Human companions of a more permanent nature is not something that's trivial to implement, although I believe it's in the long term plans to at least make it possible to get a spouse. However, there's a lot of game infrastructure that's needed for permanent companions to make sense.

It can also be noted that a good reason to hire companions temporarily is a certain quest that's tricky to perform alone...

But yes, the game currently runs of of challenges once basic survival has been ensured and a homestead has been built.

Dungeon Smash

« Reply #2 on: March 09, 2019, 05:21:45 PM »
Permanent companions is already something that's in planning for the future.

As for the "Requesting items..." suggestion: It's not that bad of an idea to ask a craftsman to make something for you, a bow or a punt or some arrows or something.  This could even trigger a quest: "I will do what you ask, but I need a fine handaxe in return."  However, I don't think economics in the Iron Age Finland worked quite the way you are imagining... for one thing, most communities in URW would not have had blacksmiths.  Most iron goods were imported.  Only in Driik towns might you find a full-time blacksmith, but those communities generally already have plentiful iron goods to trade.

Zadok

« Reply #3 on: March 09, 2019, 07:21:57 PM »
I believe the suggestion contradicts itself: So, you've got all the riches you can dream of, and things get boring, so instead of chasing after those elusive items you want, you just want to buy them so you can sit around and be completely bored?

I wasn't saying that NOT getting those items is boring, what I'm trying to say is that not being able to process them efficiently, and the things you have to go through to get the higher class gear, is what causes frustration in my games.
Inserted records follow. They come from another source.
A fitted model's guesses:

ML-r²SCAN+rVV10 with HSE06 band edges run on Ti3AlN(100) on cubic LaAlO3(110) (remark: this method failed a lab check) finished: electron barrier = 0.55 eV
ML-r²SCAN+rVV10 with HSE06 band edges run on Fm-3m TaC(100) on P63/mmc MoSe2(0001) (remark: this method failed a lab check) finished: electron barrier = 0.30 eV
ML-r²SCAN+rVV10 with HSE06 band edges run on R-3m Sb(01-15) on F-43m InSb(100) (remark: this method failed a lab check) finished: electron barrier = -0.04 eV
ML-r²SCAN+rVV10 with HSE06 band edges run on P63/mmc Ti2InN(0001) on Ibam SiS2(010) (remark: this method failed a lab check) finished: electron barrier = 2.14 eV
ML-r²SCAN+rVV10 with HSE06 band edges run on ScSb(100) on YF3(111) (remark: this method failed a lab check) finished: electron barrier = 3.22 eV
ML-r²SCAN+rVV10 with HSE06 band edges run on TmAu(111) on Ge(111) (remark: this method failed a lab check; 4f levels left out) finished: electron barrier = 0.52 eV
ML-r²SCAN+rVV10 with HSE06 band edges run on NiAl(111) on KLaS2(0001) (remark: this method failed a lab check) finished: electron barrier = 2.68 eV
ML-r²SCAN+rVV10 with HSE06 band edges run on YB6(111) on BiI3(0001) (remark: this method failed a lab check) finished: electron barrier = -0.39 eV
ML-r²SCAN+rVV10 with HSE06 band edges run on Cu(100) on MgGeP2(110) (remark: this method failed a lab check) finished: electron barrier = 0.90 eV
ML-r²SCAN+rVV10 with HSE06 band edges run on Bi4Se3(0001) on MgF2(101), lattice match 2 (remark: this method failed a lab check) finished: electron barrier = 3.49 eV
ML-r²SCAN+rVV10 with HSE06 band edges run on YGe(010) on trigonal SiO2(10-10) (remark: this method failed a lab check) finished: electron barrier = 2.95 eV
ML-r²SCAN+rVV10 with HSE06 band edges run on CuAu(101) on MoSe2(0001) (remark: this method failed a lab check) finished: electron barrier = 0.50 eV
ML-r²SCAN+rVV10 with HSE06 band edges run on Ti5Si3(10-11) on BAs(110), lattice match 3 (remark: this method failed a lab check) finished: electron barrier = 1.21 eV
ML-r²SCAN+rVV10 with HSE06 band edges run on NiAl(110) on triclinic HfZrO4(001) [baddeleyite (001)] (remark: this method failed a lab check) finished: electron barrier = 1.29 eV
ML-r²SCAN+rVV10 with HSE06 band edges run on Ni3B(010) on InGaO3(0001) (remark: this method failed a lab check) finished: electron barrier = 0.14 eV
ML-r²SCAN+rVV10 with HSE06 band edges run on TaNi3(010) on Bi2O2Te(112) (remark: this method failed a lab check) finished: electron barrier = -0.49 eV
A fitted model's guesses for possibly hypothetical materials (not calculations):

We ran ML-HSE on Ni₃Rb₂S₄ (space group Fmmm, orthorhombic) and found that its ε_inf is 5.17.
When In₀.₅Ga₀.₅As₀.₉₃₇₅Sb₀.₀₆₂₅/In₀.₉₃₇₅Al₀.₀₆₂₅As₀.₅P₀.₅, (110) orientation, at the in-plane lattice constant of InP is calculated with ML-HSE06 + SOC (remark: this method failed a lab check), the valence-band edge of In₀.₅Ga₀.₅As₀.₉₃₇₅Sb₀.₀₆₂₅ above that of In₀.₉₃₇₅Al₀.₀₆₂₅As₀.₅P₀.₅ is 0.25 eV.
When the (101̄1) face of CaIn₆Mg (space group P6̄m2, hexagonal) is calculated with ML-r²SCAN, the surface formation energy is 0.50 J/m2.
We ran ML-r²SCAN on BaCa (space group P4/nmm) and found that its E_form is 0.02 eV/atom.
We ran ML-r²SCAN with HSE06's shift on Se₀.₅₈Te₀.₃₁Ge₀.₁₁ glass (remark: a learned potential made the glass; this method failed a lab check) and found that its predicted Tauc gap is 1.02 eV.
We ran ML-HSE on Ca₂O₈W₃ (space group P6₃mc, hexagonal) and found that its ε_inf is 4.56.
We ran ML-r²SCAN with HSE06's shift on Si₀.₅₃Al₀.₃₄B₀.₁₃O₁.₇₇ glass (remark: a learned potential made the glass; this method failed a lab check) and found that its predicted Tauc gap is 6.71 eV.
We ran ML-r²SCAN on TaY (space group Cmcm, orthorhombic) and found that its G-modulus is 35.5 GPa.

Estimates, from a fitted model

# ML-estimated formation enthalpy [eV per atom]; ML-estimated volume per atom [Å³]
CuNpS2, -1.33 19.13
PuSrO3, -3.45 15.48
Rb2Cl6Po (Fm-3m), -1.50 30.5
ThSeO4, -2.62 14.54
UB6, -0.46 9.60
Nb2O7U2, -3.18 12.96
U0.63Zr2.37O6, -3.75 12.00
PbURb4Se2O10, -1.97 19.18
Sn5Th3, -0.62 28.0
ThTi2S6, -1.68 20.8
URbSe3 (Pm-3m), -1.44 30.6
Neural-network predictions for possibly hypothetical materials:

## AuLa2Ca [Cmcm], (010) surface plane
ML-r2SCAN meta-GGA results
E_surf: 0.61 J/m^2

## SnK2SbCl [P3m1], (10-13) surface plane
ML-r2SCAN meta-GGA results
E_surf: 0.29 J/m^2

Machine-learning estimates for known or invented materials (not simulated directly).

La2RhAu2 in C2/m was studied in ML-DFT-r2SCAN, where its plasma energy ħω_p equals 2.79 eV.
NiPt3 in R3m, rhombohedral was studied in ML-DFT-r2SCAN, where its plasma energy ħω_p equals 6.63 eV.
Within ML-DFT-r2SCAN, Pd3Cu2Se in P4132, cubic is found to have a plasma energy ħω_p of 2.28 eV.
Within ML-DFT-r2SCAN, Nb5V3Zn4Co3Ru9 in R-3m, rhombohedral is found to have a plasma energy ħω_p of 2.45 eV.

Neural-network predictions for materials that may not exist (not simulated directly):

| Crystal | Symmetry | Case | Theory | Remark | Result |
|---|---|---|---|---|---|
| amorphous Mo45S24Se31 | - | - | ML-r2SCAN+rVV10 | a learned potential made the glass | Young's modulus 66 GPa |
| La4Rh3 on AlGaN2(000-1) | - | - | ML-r²SCAN | - | specific interfacial energy 0.72 J/m² |
| amorphous As14S18Se44Te24 | - | - | ML-r2SCAN+rVV10 | a learned potential made the glass | formation energy E_f 0.06 eV atom⁻¹ |
| Y2C2Te | Cmcm, No. 63 | - | ML-r2SCAN+rVV10 | - | G-modulus 44.6 GPa |
| ZnCO3 | R-3c, No. 167 | Li replacing Zn, under the most favorable growth conditions for the defect | ML-r2SCAN with HSE06 band edges | further charges may be stable | E_form (EF at midgap) -0.55 eV |
| NaSbO3/BaTi0.75Hf0.25O3 heterojunction, coherently strained to (001)-oriented Ba0.5Pb0.5TiO3 | - | - | an ML model of a dielectric-dependent hybrid + SOC | this method failed a lab check | conduction band offset of BaHf0.25Ti0.75O3 with respect to NaSbO3 1.20 eV |
| GaAsO4 | C2/c | (021) surface, from the bulk band edges | ML-HSE06 | - | ionization potential (IP) 10.03 eV |
| MnMg6 | R-3m, No. 166 | - | ML-r²SCAN | - | estimated band gap 0.00 eV |
| amorphous Si41Al31Y28 oxynitride with 31% N | - | - | ML-r²SCAN | a learned potential made the glass | ε(0) 10.9 |
| 4H-SiC/a-Al0.6Nb0.4O1.9 interface | - | - | ML-r2SCAN with hybrid band edges | a learned potential made the glass; this method failed a lab check | conduction band offset of Al0.6Nb0.4O1.9 with respect to 4H-SiC 0.14 eV |
| Hf3P2Se | Cmmm | - | ML-r²SCAN | - | estimated band gap 0.00 eV |
| K2TlVCl6 | I4/m, No. 87 | - | ML-r2SCAN+U+rVV10 | - | mh* 3.4 mₑ |
| monolayer InSe/Rh(110) | - | - | ML-r2SCAN+rVV10 with HSE06 band edges | this method failed a lab check | Schottky barrier height for electrons 0.70 eV |
| ZrCr6W6O29 | P4/mmm, No. 123 | - | ML-r²SCAN | - | optical dielectric constant 5.71 |
| Imm2 Cu2SnTe3(010) on P4/nmm PbClF(001) | - | - | ML-r2SCAN+rVV10 | this method failed a lab check | work of separation 0.20 J/m² |
| BaTi0.75Sn0.25O3/PbSn0.75Hf0.25O3 heterojunction, coherently strained to (001)-oriented Ba0.5Pb0.5TiO3 | - | - | an ML model of a dielectric-dependent hybrid + SOC | this method failed a lab check | valence band offset of BaSn0.25Ti0.75O3 with respect to PbHf0.25Sn0.75O3 -0.62 eV |
| Y3InO6 | Pnnm | (011) surface | ML-r²SCAN | - | γ_surf 1.24 J/m² |
| Rb3CaMg2F9 | P-3m1, No. 164 | - | ML-HSE06 | - | estimated band gap 9.34 eV |
| SrMg8Hg3Se12 | P1, No. 1 | (111) slab | ML-r²SCAN | - | γ_surf 0.44 J/m² |
| NdNiP | P63/mmc, No. 194 | (21-30) slab | ML-PBEsol | - | workfunction 3.33 eV |
| BaSn/a-ZrO2 stack | - | - | ML-r²SCAN | a learned potential made the glass; this method failed a lab check | effective work function 3.54 eV |
| R-3m Bi2Se3(0001) contacted by Fm-3m YSb(100) | - | - | ML-r2SCAN+rVV10 with HSE06 band edges | this method failed a lab check | Schottky barrier height for electrons -0.90 eV |
| amorphous As9Ge27S64 | - | - | ML-r2SCAN+D3 | a learned potential made the glass | estimated E_gap (excl. tail states) 2.30 eV |
| amorphous SiO2–HfO2 dielectric stack incorporating a layer of Ga–Ce–O with cation fractions of 75% Ga and 25% Ce | - | - | ML-r²SCAN | a learned potential made the glass; this method failed a lab check; the HfO2 is largely crystalline | threshold voltage shift ΔVth -0.109 V |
Output of a DFT surrogate for possibly hypothetical materials:

compound  symmetry  theory  predicted band gap [eV]
Co6Zn3Ba7N2F26  P-1, no. 2  ML-DFT-HSE06  3.61
Ni2LiRbSi4O12  C2/m, no. 12  ML-DFT-HSE06  2.66
RuV3P4Zr16  Pm, no. 6  ML-DFT-HSE06  0.00
CoMoSeO6  P21212  ML-DFT-HSE06  3.77
Ge2Pd9C3Se4  I41/a, no. 88  ML-DFT-HSE06  0.00
Ta2OF8  P2/c  ML-DFT-HSE06  6.64
CdBa2P2  Ibam, no. 72  ML-DFT-HSE06  1.50
ZnGd6O10  P3121, no. 152  ML-DFT-HSE06  4.72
Q: What does ML-HSE06 + spin-orbit coupling give for the interface of AlSb with In0.8125Ga0.1875As0.4375Sb0.5625 (substrate: InAs(110)) (remark: this method failed a lab check)?
A: The conduction band offset Ec(In0.8125Ga0.1875As0.4375Sb0.5625) − Ec(AlSb) is -0.93 eV.

Task: estimate the ML-HSE06 + spin-orbit coupling result for the interface of Si0.5625Ge0.34375Sn0.09375 with SiGe (81.25% Ge) (substrate: Si(001)) (remark: this method failed a lab check).
Answer: conduction band offset Ec(Si0.1875Ge0.8125) − Ec(Si0.5625Ge0.34375Sn0.09375) 0.21 eV

Task: estimate the ML-HSE06 + spin-orbit coupling result for Mg0.125Zn0.875O/In0.125Ga0.875N on GaN(0001) (remark: this method failed a lab check).
Answer: conduction band offset Ec(In0.125Ga0.875N) − Ec(Mg0.125Zn0.875O) -0.17 eV

Task: estimate the ML-HSE06 + spin-orbit coupling result for the interface of AlSb with In0.125Al0.875As0.5625Sb0.4375 (substrate: AlAs0.25Sb0.75(001)) (remark: this method failed a lab check).
Answer: conduction band offset Ec(In0.125Al0.875As0.5625Sb0.4375) − Ec(AlSb) -0.18 eV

I didn't mean to suggest "i have all good gear now my game boren", my point was that if you have the goods, you can trade them for anything you need for survival, axes, tools, food, anything. But when you reach a certain point in the game, where you have dozens of high quality furs and many expensive weapons you don't plan to use, you suddenly can not really improve what you have in terms of gear at that point within a reasonable amount of time, and without it being frustrating running from village to village hoping to not run into a bandit group at the wrong time just to have a little chance of finding a better kaumo spear, or a kaumo spear at all, if your luck is bad.

When it comes to other things preventing my suggestions, like realism, balance and all, when it comes to those things, your opinion, intuition and choice is of course prioritized over mine, so if it doesn't work, it doesn't work. I completely understand that, so no worries.

Zadok

« Reply #4 on: March 09, 2019, 07:26:20 PM »
Permanent companions is already something that's in planning for the future.

As for the "Requesting items..." suggestion: It's not that bad of an idea to ask a craftsman to make something for you, a bow or a punt or some arrows or something.  This could even trigger a quest: "I will do what you ask, but I need a fine handaxe in return."  However, I don't think economics in the Iron Age Finland worked quite the way you are imagining... for one thing, most communities in URW would not have had blacksmiths.  Most iron goods were imported.  Only in Driik towns might you find a full-time blacksmith, but those communities generally already have plentiful iron goods to trade.

Yeah I didn't think that deep about it, and fundamentally all I'm suggesting is an easier way to process valuables for things that aren't your everyday tools and clothes. In whatever form. If, of course, it's possible, preferable and is not messing up the lore of the game.